The failure of a number of small and medium-sized businesses in Wenzhou marks the beginning of a much larger wave of corporate bankruptcies across the rest of China, economists warn.

'Recent events represent a series of liquidity problems facing SMEs in China,' said Yao Wei, Societe Generale's chief Asia-Pacific economist. 'It is definitely not the end.'

Since January local media had reported 19 medium-sized corporate bankruptcies in Wenzhou, said a report by Barclays Capital.

They accounted for only a small fraction of the 3,993 companies in the southeastern seaboard city known for its entrepreneurial spirit, but the market was concerned the failures could mark the beginning of a credit crisis among SMEs, the report said.

SMEs are increasingly borrowing money from non-bank sources at interest rates ranging from 20 per cent to 180 per cent because of credit tightening by banks. May Yan, the analyst who wrote the report, said the corporate failures in Wenzhou would inevitably be contagious and spread to other parts of the mainland.

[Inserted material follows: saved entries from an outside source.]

Pb1 -0.08187 0.01408 -0.00222
Pb2 0.00229 -0.00047 -0.00057
Pb3 0.06931 -0.01160 0.00926
Pb4 -0.00074 0.00004 -0.00033
Pb5 -0.01291 0.00539 -0.00234
Pb6 -0.00035 -0.00058 0.00196
Pb7 0.00078 -0.00117 -0.00054
Pb8 0.00185 0.00050 -0.00013
Pb9 -0.00024 -0.00030 -0.00111
Pb10 -0.00229 0.00001 -0.00057
Pb11 -0.00051 0.00080 0.00004
Pb12 -0.00051 0.00026 -0.00212

Pb1 moved by -0.01500 -0.00001 0.00000; energy -252027.201023
O1 0.00045 -0.00491 -0.00390
O2 0.01410 -0.00488 0.00266
O3 0.00186 -0.00121 0.00060
O4 0.00033 0.00594 0.00195
O5 -0.00013 -0.00022 0.00021
O6 -0.01539 0.01241 -0.00071
O7 0.00058 -0.00389 -0.00295
O8 0.00155 0.00040 -0.00015
O9 0.00497 -0.00021 0.01285
O10 -0.00005 -0.00037 -0.00100
O11 -0.01271 -0.00174 -0.00793
O12 -0.00056 -0.00041 -0.00147
O13 -0.00068 -0.00010 -0.00114
O14 -0.00012 0.00005 0.00048
O15 0.00085 -0.00059 -0.00135
O16 0.00192 -0.00184 -0.00074
O17 -0.00149 -0.00037 -0.00131
O18 0.00038 -0.00027 -0.00064
O19 -0.00068 -0.00049 -0.00167
O20 0.00009 -0.00028 -0.00078
O21 -0.00117 0.00153 0.00099
O22 -0.00120 0.00090 0.00164
O23 -0.00006 0.00023 0.00050
O24 0.00163 0.00065 0.00056
K1 0.00241 -0.00186 0.00072
K2 -0.00164 0.00009 -0.00100
K3 0.00249 0.00028 0.00189
K4 -0.00188 -0.00002 -0.00056
K5 0.00024 -0.00027 0.00091
K6 -0.00022 -0.00013 0.00094
K7 -0.00027 0.00044 -0.00047
K8 -0.00001 -0.00001 -0.00033
Ag1 0.00012 0.00004 0.00002
Ag2 -0.01036 -0.00701 -0.00437
Ag3 0.00026 -0.00033 -0.00064
Ag4 -0.00050 0.00042 0.00123
Au1 -0.00776 0.01035 0.00564
Au2 -0.00075 0.00134 -0.00022
Au3 0.00001 0.00150 -0.00069
Au4 0.00002 0.00063 -0.00002
Pb1 0.07956 -0.01026 0.00090
Pb2 0.00081 0.00008 0.00158
Pb3 -0.06941 0.01055 -0.01095
Pb4 -0.00087 0.00015 0.00039
Pb5 0.01329 -0.00659 0.00465
Pb6 -0.00003 -0.00033 0.00311
Pb7 0.00066 -0.00096 0.00013
Pb8 0.00173 0.00072 0.00053
Pb9 0.00001 -0.00005 0.00006
Pb10 -0.00253 0.00015 0.00023
Pb11 -0.00063 0.00100 0.00071
Pb12 0.00073 -0.00030 -0.00111

Pb1 moved by 0.00121 0.01495 0.00000; energy -252027.200611
O1 -0.00393 -0.00125 -0.00145
O2 0.00837 0.01755 0.00288
O3 0.00220 -0.00143 0.00213
O4 0.00081 -0.01219 0.00134
O5 -0.00073 -0.00186 0.00122
O6 -0.00683 0.05398 -0.00653
O7 -0.00023 -0.00156 -0.00332
O8 0.00144 0.00019 -0.00034
O9 -0.01210 0.01543 0.00450
O10 -0.00013 -0.00038 -0.00112
O11 0.00468 0.02138 0.02108
O12 -0.00065 -0.00055 -0.00191
O13 -0.00064 -0.00017 -0.00153
O14 -0.00008 0.00002 0.00011
O15 0.00096 -0.00056 -0.00158
O16 0.00194 -0.00187 -0.00096
O17 -0.00158 -0.00058 -0.00173
O18 0.00037 -0.00036 -0.00098
O19 -0.00064 -0.00050 -0.00203
O20 0.00006 -0.00051 -0.00094
O21 -0.00115 0.00150 0.00074
O22 -0.00112 0.00060 0.00049
O23 -0.00008 0.00014 0.00013
O24 0.00156 -0.00053 -0.00020
K1 0.00177 0.00958 -0.00636
K2 -0.00105 0.00285 -0.00307
K3 -0.00056 -0.00260 0.00011
K4 0.00030 -0.00136 -0.00014
K5 0.00025 -0.00031 0.00119
K6 -0.00023 -0.00016 0.00121
K7 -0.00025 0.00041 -0.00011
K8 -0.00003 -0.00005 0.00001
Ag1 -0.00023 -0.00056 0.00013
Ag2 0.00330 0.00532 -0.00111
Ag3 0.00012 -0.00022 -0.00045
Ag4 -0.00063 0.00049 0.00138
Au1 -0.00036 -0.00613 -0.00502
Au2 -0.00091 0.00176 0.00028
Au3 0.00004 0.00151 -0.00064
Au4 0.00006 0.00066 -0.00007
Pb1 0.00472 -0.13460 -0.03715
Pb2 0.00133 0.00131 0.00292
Pb3 -0.00474 -0.00391 0.01167
Pb4 -0.00081 0.00055 0.00086
Pb5 0.00523 0.03535 0.01846
Pb6 0.00006 -0.00018 0.00370
Pb7 0.00061 -0.00086 0.00047
Pb8 0.00166 0.00086 0.00087
Pb9 0.00011 0.00004 0.00062
Pb10 -0.00254 0.00053 -0.00027
Pb11 -0.00068 0.00107 0.00103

'I am not surprised to see that SMEs are going bust,' Yao said. 'The fact that they are willing to borrow money at such high interest rates reflects that they are either desperate for cash or that they are involved in speculation, because no real business can generate that high a return to cover the repayment.'

Yao said Inner Mongolia, with its active underground lending and overheated property market fuelled by a mining boom, could be the next area to see SMEs fold.

Guangdong and the Pearl River Delta, with their high concentrations of SMEs, export-focused firms and non-bank lending activities, might face similar problems, said Joy Yang, chief economist for Greater China with Mirae Asset Securities.

Yang said the central government would help cushion the liquidity crisis among SMEs by making credit more affordable and accessible.

Last week the Wenzhou government imposed a cap on the interest rates charged on loans by non-bank lenders to try to rein in the rampant underground-loan market.

Yang said firms in the mining and property sectors might not get much help because the government wants to encourage consolidation in these sectors. It also hopes to control inflation caused by rising property and commodity prices. But this would worsen the plight of SMEs that used properties as collateral when borrowing from non-bank lenders.

A mainland lawyer, who asked not to be named, said: 'As property and commodity prices are likely to drop due to the global economic slowdown, it could lead to a reduction in collateral values, and the possible bankruptcy of SMEs.'

Yao from Societe Generale expects the SME liquidity crisis, combined with the general economic slowdown at home and abroad, to bring GDP growth in 2012 down to 8.3 per cent. This compares with 10.4 per cent last year, and 9.5 per cent in the second quarter of this year.